James, great write up. The automated configuration management systems
that are available to day are quite incapable of handling upstart,
so I think there's a huge need for some simpler automation.

My reply is inline, and, I'm afraid, a bit rambling as well, as it was
written over a couple of days...

Excerpts from James Hunt's message of Fri Jun 17 12:42:17 -0700 2011:
> -----BEGIN PGP SIGNED MESSAGE-----
> Hash: SHA1
> 
> Hi All,
> 
> = Caveat =
> 
> This is very much a brain dump and doesn't have all the answers - please
> comment and fill in the blanks when you spot them! :-)
> 
> = Introduction =
> 
> We are looking to provide the ability to fully disable a job.
> 
> = Rationale =
> 
> Lots of users are familiar with the old SysV way of handling jobs and
> are looking for a chkconfig-like tool to ease the transition to Upstart.
> 
> The "manual" stanza coupled with the Override facility does already
> provide this facility, but have the following shortcomings.
> 
> == Shortcomings of Override Files ==
> 
>  * There is no programmatic Upstart interface: it requires a tool/user to
>    manually create a ".override" file contaning the "manual" stanza (or
>    simply appending "manual" to the ".conf" file).
> 
>  * It is too generic a facility / not "fail-safe"
> 
>    Any Admin/tool/pkg can manipulate ".override" files. If an Admin
>    disables a job using a ".override" file, they might find that it has
>    later been changed by another tool that rewrote the override. This is
>    undesirable since the job may no longer be disabled.

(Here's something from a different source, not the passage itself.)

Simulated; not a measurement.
{"formula": "Cu3Sn", "space_group": "Pmmn", "property": "Seebeck coefficient against doping and temperature", "of": {"carriers": "holes"}, "method": {"name": "Boltzmann equation at a constant relaxation time, on HSE06's bands with spin–orbit coupling, as our own script fitted them to its levels and r²SCAN's", "program": "The DFT code and BoltzTraP2 26.3.1", "known_error": "In our tests on five undoped semimetals at 300 K, it had the wrong sign in two, and missed the measured coefficients by 8 to 79 μV/K, while it gave another, Fe₂VAl, a false gap of about 1 eV. In later tests with the DFT code on ScAs and WSi₂, whose bands overlap by over 1 eV, it had the right signs, and missed their small coefficients by up to 7 μV/K. Our only test on a doped crystal whose bands overlap by over 0.1 eV in r²SCAN was Cu₃SbSe₄, which is really a semiconductor, and there it missed measured coefficients by up to 370 μV/K."}, "notes": ["Each mass is that of one parabolic band with as many holes and the same conductivity or Seebeck coefficient. Those are of the holes alone, and count the undoped crystal's own among them.", "The values without an axis are for grains of all orientations side by side.", "While one sign of carrier conducts, the coefficient depends on how the relaxation time changes with energy, and not on its length. The second set of values has scattering in proportion to the density of states, which in doped crystals missed measurements by more, nearly always falling short, and sometimes had the wrong sign. Among undoped semimetals it had the measured sign in CoSi, NbP, NbAs, TaAs and ScAs, but on r²SCAN's bands not in Fe₂VAl.", "Doping only moves the Fermi level in the static crystal's bands, which is crude at 10²¹ per cm³. Phonon drag and polarons are left out, and whether the crystal can be so doped or so heated isn't calculated.", "The remaining notes are on the crystal's structure and ground state.", "r²SCAN puts grey tin, the reference for Sn, about 0.1 eV per atom too far below white tin, the metal (against the real difference in Mehl et al., arXiv:2010.07168). So a metal's formation energy can be about 0.1 eV too high for each Sn atom, as our fit to measured intermetallics also finds, with a wide scatter. That changes its energy above the hull only where elemental Sn is a competing phase."], "caution": "Some of these results are doubtful; see the notes after them.", "values": {"seebeck_coefficient_microvolt_per_K": null}, "structure": {"origin_choice": 2, "cell": {"a": 4.288, "b": 5.46, "c": 4.792}, "sites": [["Cu", "2a", 0.25, 0.25, 0.201], ["Cu", "4e", 0.25, 0.503, 0.6553], ["Sn", "2b", 0.25, 0.75, 0.1578]], "relaxed_in": "r²SCAN", "starting_structure": "a calculated one from the Materials Project"}, "ground_state": {"method": "r²SCAN", "program": "dft", "energy_above_hull_meV_per_atom": 32, "magnetic_order": "none"}, "notes_on_the_results": {"notes": ["The fit to HSE06's levels misses by more than our check allows. The interpolation misses further points by about 33 meV and puts a band edge 188 meV beyond every calculated level, which is more than our check allows. So the figures are only a guide, and aren't counted as this crystal's values.", "The bands are r²SCAN's, corrected by a fit to HSE06's own levels at 66 k-points. Near the edges the fit misses a point that is left out of it by about 100 meV, on average.", "The bands have an overlap of 5.03 eV, against an overlap of 3.78 eV in r²SCAN with spin–orbit coupling. A narrow gap or an overlap can change much with the method, and these results with it. HSE06 was made self-consistent on a thin k-mesh, which can widen a narrow gap by about 0.05 eV.", "Within 0.3 eV of their top, the valence bands have maxima at a point near k = (0.07, 0.5, 0.33) (4 valleys) and at a point near k = (0, 0.38, 0.42) (4 valleys, 0.25 eV lower). Here k is in the reciprocal axes of the conventional cell. Near the valence band's top the fit misses one of HSE06's own levels by 56 meV, so a valley there may be only the fit's, and the holes' masses and coefficients may be well off. Valleys with a barrier of under 15 meV between them count as one.", "BoltzTraP2 interpolated the bands from 846 k-points that symmetry leaves distinct, and misses further points in and around the overlap by about 33 meV.", "If the real crystal has a gap, even HSE06 may leave it too narrow or closed, since the structure was relaxed without one, which can move the bonds that set it.", "The undoped crystal's own electrons and holes change the coefficient by 10 μV/K or more up to 10²¹ per cm³ at 300 K, up to 10²¹ at 600 K and up to 10²¹ at 900 K, and the second set's often at heavier doping and lower temperature too. Those values hang on the overlap, and on giving electrons and holes the same relaxation time.", "The undoped values hang on the overlap, and the coefficient above all on the assumption that electrons and holes have the same relaxation time. At 300, 600 and 900 K the two sets disagree even in its sign, so the bands alone don't settle it.", "The highest power factor is sought among the dopings of 10¹⁷ to 10²¹ per cm³ that give the coefficient the carriers' own sign, and leave the Fermi level within 0.5 eV of the overlap. At 300, 600 and 900 K it is still rising at one of those limits. At 300, 600 and 900 K its coefficient is under 100 μV/K in size, so the carriers' own conduction of heat would leave a poor thermoelectric.", "The remaining notes are on the crystal's structure and ground state.", "Another structure of this formula, one from the Materials Project in space group P6_3/mmc, lies 5 meV per atom below the crystal."]}, "run_times": {"this_property": ["r²SCAN+SOC single point with band energies, 15 runs (8 atoms, 448 k-points): from 16 s (bands at 12 k-points) to 34 s (bands at 85 k-points) on 16 vCPUs, summing to 6.4 min.", "Gaussian-process model of a hybrid's correction to the bands, 5 runs: 1 to 2 s each on 4 vCPUs (AMD EPYC), summing to 9 s.", "HSE06+SOC single point with band energies, 4 runs (8 atoms, 36 k-points, light settings): from 5.5 min (bands at 12 k-points) to 9.1 min (bands at 18 k-points) on 16 vCPUs (AMD EPYC), summing to 26 min.", "BoltzTraP2, band interpolation and Boltzmann transport (8 atoms, 31 bands, 846 irreducible k-points): 55 s on 4 vCPUs (AMD EPYC).", "BoltzTraP2, band interpolation and search for valleys (8 atoms, 31 bands, 846 irreducible k-points): 30 s on 4 vCPUs (AMD EPYC).", "Together these used 8.9 vCPU-hours."]}}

Conflicting changes to a single configuration, whether in one file or a
group of files, will always be a problem. In SysV, you can have one tool
that disables a service, and another that just moves it from starting at
position 20 to position 60. Then insserv comes along and reorders it all
for dependencies that the tool didn't account for.

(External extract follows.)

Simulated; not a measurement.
{"formula": "Na3YI6", "space_group": "C2", "property": "relaxed structure and formation energy", "method": {"name": "r²SCAN+rVV10", "program": "our DFT code"}, "notes": ["A learned potential took the relaxation's first steps, and DFT finished it. No distortion of lower symmetry was looked for, except any that an order of spins or orbitals brings, so the crystal may be unstable against one.", "The values with spin–orbit coupling rest on a further run, with no atom moved. All the others leave it out. In our tests on six compounds, our DFT code and VASP differed by 0.01 eV per atom on average in the coupling's effect on the formation energy.", "The hull is built from a list of measured and predicted phases of these elements, in the same method. Most of those were relaxed by a learned potential and then loosely by DFT, which in a few left the potential's cell as it was.", "In our tests the cohesive energies of 22 transition metals missed by 0.4 eV per atom on average, and a compound carries its elements' errors in proportion.", "A label such as Na1 counts that element's sites, in the structure's order.", "The formation energy is relative to bcc Na, hcp Y (ferromagnetic in r²SCAN+rVV10, unlike the real metal; the moments lower that metal by about 40 meV per Y atom) and solid I₂.", "The gap of a halide in r²SCAN+rVV10 is typically 25 to 35% too narrow, by our tests.", "With spin–orbit coupling a gap in r²SCAN+rVV10 is usually too narrow, so it needn't be nearer the real one than the gap without."], "values": {"formation_energy_eV_per_atom": -1.524, "energy_above_hull_meV_per_atom": 9, "cohesive_energy_eV_per_atom": 3.17, "band_gap_eV": 3.63, "gap_is_direct": false, "least_direct_gap_eV": 3.68, "density_g_per_cm3": 4.08, "volume_Å3_per_atom": 37.42, "magnetic_order": "none", "formation_energy_with_spin_orbit_eV_per_atom": -1.507, "band_gap_with_spin_orbit_eV": 3.3, "least_direct_gap_with_spin_orbit_eV": 3.52, "dimensions_of_bonding": 3, "is_polar": true, "nearest_neighbours_Å": {"Y–I": 3.04, "Na–I": 3.14}, "neighbours": {"Na1, Na2 and Na3": "6 I at 3.14 to 3.20 Å [NaI₆ octahedron, angles 85 to 92°]", "Y": "6 I at 3.04 Å [YI₆ octahedron]", "I1, I2 and I3": "1 Y at 3.04 Å and 3 Na at 3.14 to 3.20 Å"}, "lowest_mixture_of_other_formulas": [{"formula": "NaI", "space_group": "Fm-3m", "share_of_atoms": 0.6, "formation_energy_eV_per_atom": -1.472, "structure_is_from": "the Materials Project"}, {"formula": "YI3", "space_group": "R-3", "share_of_atoms": 0.4, "formation_energy_eV_per_atom": -1.624, "structure_is_from": "the Materials Project"}], "energy_above_that_mixture_meV_per_atom": 9}, "structure": {"cell": {"a": 7.752, "b": 13.359, "c": 7.692, "beta": 110.04}, "sites": [["Na", "2a", 0, 0, 0], ["Na", "2a", 0, 0.3352, 0], ["Na", "2b", 0, 0.8382, 0.5], ["Y", "2a", 0, 0.6671, 0], ["I", "4c", 0.2374, 0.6675, 0.7575], ["I", "4c", 0.2435, 0.8267, 0.2472], ["I", "4c", 0.2434, 0.508, 0.2468]], "relaxed_in": "r²SCAN+rVV10", "before_relaxation": {"source": "a guess, made by putting other elements into another crystal's structure, and relaxing or resizing it with learned potentials", "space_group": "C2", "cell": {"a": 7.845, "b": 13.407, "c": 7.84, "beta": 109.82}, "sites": [["Na", "2a", 0, 0, 0], ["Na", "2a", 0, 0.3331, 0], ["Na", "2b", 0, 0.8403, 0.5], ["Y", "2a", 0, 0.6657, 0], ["I", "4c", 0.2346, 0.6679, 0.7609], ["I", "4c", 0.2396, 0.8258, 0.2418], ["I", "4c", 0.2422, 0.5063, 0.2387]]}}, "notes_on_the_results": {"notes": ["Through their 6 I, Na1 and Na2 each share edges with 5 Na and 3 Y, and corners with 2 Na (Na–I–Na 175°). Through its 6 I, Na3 shares edges with 4 Na and 2 Y, and corners with 4 Na (Na–I–Na 175°) and 2 Y. Through its 6 I, Y shares edges with 8 Na, and corners with 2 Na.", "Another structure of this formula, one built by analogy in space group P2_1/c, lies 16 meV per atom above the crystal.", "The relaxed crystal is itself among the listed phases, one built by analogy with a form of Na₃GdI₆.", "No moments survive from a start with parallel spins.", "The band gap is indirect, from Γ to the zone-boundary point k = (0, 1, 0). The least direct gap lies at the zone-boundary point k = (0, 1, 0). Here k is in the reciprocal axes of the conventional cell."], "on_the_method": {"known_error": "On compounds with a large volume per atom in our tests, it missed measured formation enthalpies by 0.06 eV per atom and volumes by 1.7% on average. Its competing phases and elements may have used any of our builds. Put on one zero, their energies agreed within 0.13 meV per atom in nine of ten, but about one magnetic run in fifty ended in another state."}}, "run_times": {"relaxation_and_ground_state": ["The learned potential PET-MAD, first guess at the structure, which DFT may not use (10 atoms): 26 s on 4 vCPUs (AMD EPYC).", "Our DFT code, r²SCAN+rVV10 single point, 2 runs (10 atoms, 3×3×3 k-mesh): 12 s and 25 s (spin-polarised) on 4 vCPUs (Intel Xeon).", "Our DFT code, r²SCAN+rVV10 relaxation, 2 runs (10 atoms): 8 s (5×5×5 k-mesh, 2 steps) and 9 s (3×3×3 k-mesh, 6 steps) on 16 vCPUs (AMD EPYC).", "Our DFT code, r²SCAN+rVV10 single point with band energies, 2 runs (10 atoms, 3×3×3 k-mesh): 8 s (bands at 81 k-points) and 8 s (bands at 44 k-points) on 16 vCPUs (AMD EPYC).", "Our DFT code, r²SCAN+rVV10+SOC single point with band energies, 2 runs (10 atoms, 3×3×3 k-mesh): 10 s (bands at 9 k-points) and 12 s (with a search for the band edges over many further k-points) on 16 vCPUs (AMD EPYC).", "Together these used 19 vCPU-minutes."]}}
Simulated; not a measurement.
{"formula": "La2RuP", "space_group": "Amm2", "property": "relaxed structure and formation energy", "method": {"name": "r²SCAN", "program": "dft", "known_error": "On compounds other than oxides and halides in our tests, it missed measured formation enthalpies by 0.06 eV per atom and volumes by 1.6% on average. Its competing phases and elements may have used any of our builds. Put on one zero, their energies agreed within 0.13 meV per atom in nine of ten, but about one magnetic run in fifty ended in another state."}, "notes": ["The hull is built from a list of measured and predicted phases of these elements, in the same method. Most of those were relaxed by a learned potential and then loosely by DFT, which in a few left the potential's cell as it was.", "In our tests the cohesive energies of 22 transition metals missed by 0.4 eV per atom on average, and a compound carries its elements' errors in proportion.", "The states at the Fermi level are averaged over about 0.1 eV.", "A label such as La1 counts that element's sites, in the structure's order.", "The formation energy is relative to double hcp La, hcp Ru and black P (measured enthalpies usually start from red P or else from white P, which lies higher).", "Our list of phases has no other structure of this formula, so none was compared."], "structure": {"cell": {"a": 4.186, "b": 4.235, "c": 10.844}, "sites": [["La", "2a", 0, 0, 0], ["La", "2b", 0.5, 0, 0.2736], ["Ru", "2a", 0, 0, 0.7022], ["P", "2b", 0.5, 0, 0.5718]], "relaxed_in": "r²SCAN", "before_relaxation": {"source": "a calculated one from the Alexandria database", "space_group": "Amm2", "cell": {"a": 4.193, "b": 4.234, "c": 10.818}, "sites": [["La", "2a", 0, 0, 0], ["La", "2b", 0.5, 0, 0.2746], ["Ru", "2a", 0, 0, 0.7032], ["P", "2b", 0.5, 0, 0.5718]]}}, "values": {"formation_energy_eV_per_atom": -0.915, "energy_above_hull_meV_per_atom": 118, "cohesive_energy_eV_per_atom": 5.3, "band_gap_eV": 0.0, "states_at_fermi_level_per_eV_per_atom": 0.72, "unenhanced_sommerfeld_coefficient_mJ_per_K2_per_mol_of_atoms": 1.71, "density_g_per_cm3": 7.08, "volume_Å3_per_atom": 24.03, "magnetic_order": "none", "dimensions_of_bonding": 3, "is_polar": true, "nearest_neighbours_Å": {"Ru–P": 2.53, "La–P": 3.05, "La–Ru": 3.05}, "neighbours": {"La1": "3 Ru (2 at 3.05 and 1 at 3.23 Å), 4 P at 3.08 Å and 6 La (2 at 3.63 and 4 at 3.86 Å)", "La2": "3 P (2 at 3.05 and 1 at 3.23 Å), 4 Ru at 3.08 Å and 6 La (2 at 3.63 and 4 at 3.86 Å)", "Ru": "2 P at 2.53 Å (112° apart) and 7 La (2 at 3.05, 4 at 3.08 and 1 at 3.23 Å)", "P": "2 Ru at 2.53 Å (112° apart) and 7 La (2 at 3.05, 4 at 3.08 and 1 at 3.23 Å)"}, "lowest_mixture_of_other_formulas": [{"formula": "LaP", "space_group": "Fm-3m", "share_of_atoms": 0.5, "formation_energy_eV_per_atom": -1.823, "structure_is_from": "the Materials Project"}, {"formula": "LaRu", "space_group": "P6_3/mmc", "share_of_atoms": 0.5, "formation_energy_eV_per_atom": -0.244, "structure_is_from": "OQMD"}], "energy_above_that_mixture_meV_per_atom": 118}, "notes_on_the_results": {"notes": ["DFT reaches this structure both by itself and after a learned potential has taken the relaxation's first steps. No distortion of lower symmetry was looked for, except any that an order of spins or orbitals brings, so the crystal may be unstable against one.", "Through its 4 P, La1 shares edges with 6 La, and corners with 12 La (La–P–La 75 to 151°). Through its 3 P, La2 shares edges with 2 La, and corners with 14 La (La–P–La 75 to 136°). That count leaves out Ru.", "No lower state came from starting with parallel or opposed spins."]}, "run_times": {"relaxation_and_ground_state": ["The learned potential PET-MAD, first guess at the structure, which DFT may not use (4 atoms): 10 s on 4 vCPUs (Intel Xeon).", "r²SCAN single point, 11 runs: from 8 s (4 atoms, 420 k-points, light settings) to 24 s (8 atoms, 240 k-points, spin-polarised, light settings) on 4 vCPUs (AMD EPYC), summing to 2.4 min.", "r²SCAN single point, 2 runs (8 atoms, spin-polarised, light settings): 10 s (200 k-points) and 18 s (240 k-points) on 16 vCPUs (AMD EPYC).", "r²SCAN relaxation, 2 runs (4 atoms): 11 s (160 k-points, 3 steps) and 26 s (420 k-points, 8 steps) on 4 vCPUs (AMD EPYC).", "r²SCAN relaxation (4 atoms, 2,160 k-points, 6 steps): 24 s on 16 vCPUs (AMD EPYC).", "r²SCAN single point with band energies (4 atoms, 480 k-points, bands at 347 k-points): 21 s on 4 vCPUs (AMD EPYC).", "Together these used 28 vCPU-minutes."]}}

Whats important is that the system provides a gracefully degrading
mechanism that abstracts the disabling/restricting/limiting behavior at
the points that make sense. With boot order, there's really only one
set of concerns to address.. the root user and how they want the system
to boot. So I'm not sure where the override file fails to support this.

The tools that modify the override file *must* be able to introspect
the situation, or be reasonably sure that they can take blind action
that will succeed. Right now, echo manual >> /etc/init/job.override
gives one the blind action assurance. I think we identified the need
for initctl to be able to tell us whether or not a job is manual or
not, which would give a standard way to achieve introspection.

> 
>  * Not obvious how to determine if a job *is* enabled or disabled.
> 
>    It is possible though. See:
> 
>    http://upstart.ubuntu.com/cookbook/#determine-if-a-job-is-disabled

I think there's a need for a stronger keyword, 'disabled', which totally
disables the job even if manually started with 'start foo'. Given that,
the status tool could show if a job is manual and/or disabled. If the
desire is to disable only some of its start/stop conditions, well that
can also be done by adding a new start on to the end of the override file.

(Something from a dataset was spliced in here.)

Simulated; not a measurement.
{"formula": "SrBi2O4", "space_group": "C2/m", "property": "point defect", "of": {"defect": "interstitial H"}, "method": {"name": "r²SCAN+rVV10 supercell at one k-point, searched from several starting structures in PBEsol, corrected for its size, and set against HSE06's band edges, with the energies of the states that are stable or nearly so from a larger supercell of 140 atoms", "program": "VASP 6.6.1, with our DFT code for the band edges and the permittivity, and pydefect 0.10.1 for the correction", "known_error": "Hydrogen's levels were 0.07 eV from measured ones on average in eight semiconductors, though in wide gaps it came out deep where a shallow state is also seen; formation energies were 0.5 eV off for Schottky and Frenkel pairs, nearly all in halides, and a like calculation of neutral oxygen vacancies was 0.8 eV off; those tests had no larger supercell."}, "notes": ["Charges from +1 to −1 were calculated, in a supercell of 56 atoms whose images lie 10.5 Å apart. There, at one mean-value k-point, away from Γ, VASP relaxed 24 defect structures with PBEsol, and then, with r²SCAN+rVV10, the best at each charge that the defect held. A relaxation stops, often at its first step in the second functional, once it is predicted to gain under 4 meV more in the first or 8 meV in the second, and that gain is counted. One that runs out of steps may have up to 50 meV left. The size correction (after Kumagai and Oba) uses a static permittivity of 9 to 26 by axis.", "Only its likeliest places were calculated, so a lower one may have been missed. Only the nearest neighbours are listed, so longer bonds may be left out. In such a compound of Bi, HSE06's gap may be too wide as well as too narrow, and the levels' depths err with it. The edges' error also passes into the formation energies of charged states, and of those with a shallow or localised carrier.", "The remaining notes are on the crystal's structure and ground state.", "Without spin–orbit coupling, a wide gap in r²SCAN+rVV10 of an oxide of Bi is typically within about 10% of the measured edge of absorption.", "With spin–orbit coupling a gap in r²SCAN+rVV10 is usually too narrow, so it needn't be nearer the real one than the gap without."], "values": {"host_band_gap_eV": 3.73, "stable_charges": [1, -1], "transition_levels": [{"charges": "+1/-1", "above_valence_band_eV": 3.23, "below_conduction_band_eV": 0.5}], "formation_energy_with_fermi_level_at_valence_band_top_eV": {"+1": -1.97, "-1": 4.49}, "formation_energy_with_fermi_level_in_mid_gap_eV": -0.1, "growth_for_these_energies": {"favours_the_defect": "most", "chemical_potentials_from_elements_at_0_K_eV": {"H": -0.71}, "in_equilibrium_with": ["H₂ gas at 1000 K and 1 bar"]}}, "structure": {"cell": {"a": 19.22, "b": 4.328, "c": 5.991, "beta": 93.55}, "sites": [["Sr", "4i", 0.2349, 0, 0.2605], ["Bi", "4i", 0.101, 0, 0.8121], ["Bi", "4i", 0.4248, 0, 0.7258], ["O", "4i", 0.0914, 0, 0.1713], ["O", "4i", 0.2056, 0, 0.8501], ["O", "4i", 0.3267, 0, 0.5764], ["O", "4i", 0.4057, 0, 0.0739]], "relaxed_in": "r²SCAN+rVV10", "starting_structure": "a calculated one from the Materials Project"}, "ground_state": {"method": "r²SCAN+rVV10", "program": "our DFT code", "energy_above_hull_meV_per_atom": 0, "magnetic_order": "none"}, "notes_on_the_results": {"notes": ["Aligned by the mean electrostatic potential, HSE06's valence-band top lies 0.52 eV below r²SCAN+rVV10's, and its conduction-band bottom 0.18 eV above r²SCAN+rVV10's, whose gap is 3.03 eV with the supercell's settings. These values leave out spin–orbit coupling, which narrows the ground state's gap by 0.17 eV. Unless it is said below, a deep level stays put while those edges move, so its depth changes by that edge's shift.", "With r²SCAN+rVV10, VASP also relaxed the states that are stable or nearly so in a larger supercell, of 140 atoms whose images lie 14.5 Å apart, and corrected them likewise. That changed their energies by −0.01 eV at +1, 0.00 eV at 0 and 0.00 eV at −1. The results include those changes, while the structures and any other state's energy are the first cell's. Counting from the valence-band top, the first cell alone gave (+1/−1) at 3.23 eV.", "The level (+1/−1) takes more than one electron at once (negative U), and there the charge 0 lies 0.47 eV higher by a hydrogen-like estimate.", "At a charge of +1, it has 1 O at 1.05 Å. At a charge of −1, it has 4 Bi at 2.49 to 2.70 Å and 2 O at 2.84 Å.", "H₂ is taken as no richer than at 1000 K and 1 bar, and all else is at 0 K. Steam and hydrogen's other gaseous compounds are counted only as solids at 0 K, so in a crystal that hydrogen reduces easily the true formation energy is higher. With the Fermi level less than 1.97 eV above the valence-band top its energy is below zero, so it would form until it had pushed the Fermi level back."]}, "run_times": {"this_property": ["Our DFT code, r²SCAN single point, 2 runs (14 atoms): 7 s (36 k-points) and 18 s (160 k-points) on 4 vCPUs (AMD EPYC).", "Our DFT code, r²SCAN single point with band energies (14 atoms, 36 k-points, bands at 94 k-points): 7 s on 16 vCPUs (AMD EPYC).", "Our DFT code, r²SCAN single point with band energies, 3 runs (14 atoms): from 8 s (100 k-points, bands at 4 k-points) to 13 s (36 k-points, bands at 32 k-points) on 4 vCPUs (AMD EPYC), summing to 32 s.", "Our DFT code, HSE06 single point with band energies (14 atoms, 25 k-points, bands at 9 k-points): 52 s on 16 vCPUs (AMD EPYC).", "Our DFT code, r²SCAN DFPT Γ-point phonons, permittivity and Born charges with their ground state (14 atoms, 36 k-points, further k-points of its own for the field's response): 56 s on 4 vCPUs (AMD EPYC 9R45).", "pydefect, finite-size charge corrections, 26 runs: 2 to 3 s each on 4 vCPUs (AMD EPYC), summing to 71 s.", "Its runs, timed or not, include those on the perfect crystal, and any on an element, but not those behind its hull of competing phases."]}}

Basically there is a difference between wanting something to not run ever,
and wanting to change the default way something runs without modifying
the job file.

> 
> = Requirement =
> 
> A "chkconfig"-like tool [1] to allow:
> 
>  * Jobs to be disabled in particular runlevels.

I think this is far less useful on Debian/Ubuntu. runlevels just aren't
as important as they are in RH where they mean a lot more.

I do see some times where people want to be able to affect one start
condition, but not the other. The precision of the upstart start on
/ stop on conditions make it hard to translate the imprecise (but
simple) methods possible w/ runlevels.

> 
>  * The ability to determine if a job is disabled for a particular
>   runlevel.
> 

I think the visualization tool can be used to tell if a job might be
started or stopped given a particular event. Am I over-stating its
capabilities?

>  * The ability to determine if a job *will* run for a particular
>    runlevel (note: this is *NOT* the same as the bullet above!
>    See below...)
> 
> = Ideal =
> 
> The ideal tool would provide the following details:
> 
>  * Job name.
>  * Instance name.
>  * Which runlevels a job is enabled and disabled in.
>    This breaks down into:
>    * Job is enabled for specified runlevel.
>    * Job is explicitly disabled for specified runlevel.
>    * Job is *implicitly* disabled for specified runlevel.
>  * Whether the job ran last time?
>    (would require an event+job log. Can never be 100% reliable of course
>    since config may have changed between boots.)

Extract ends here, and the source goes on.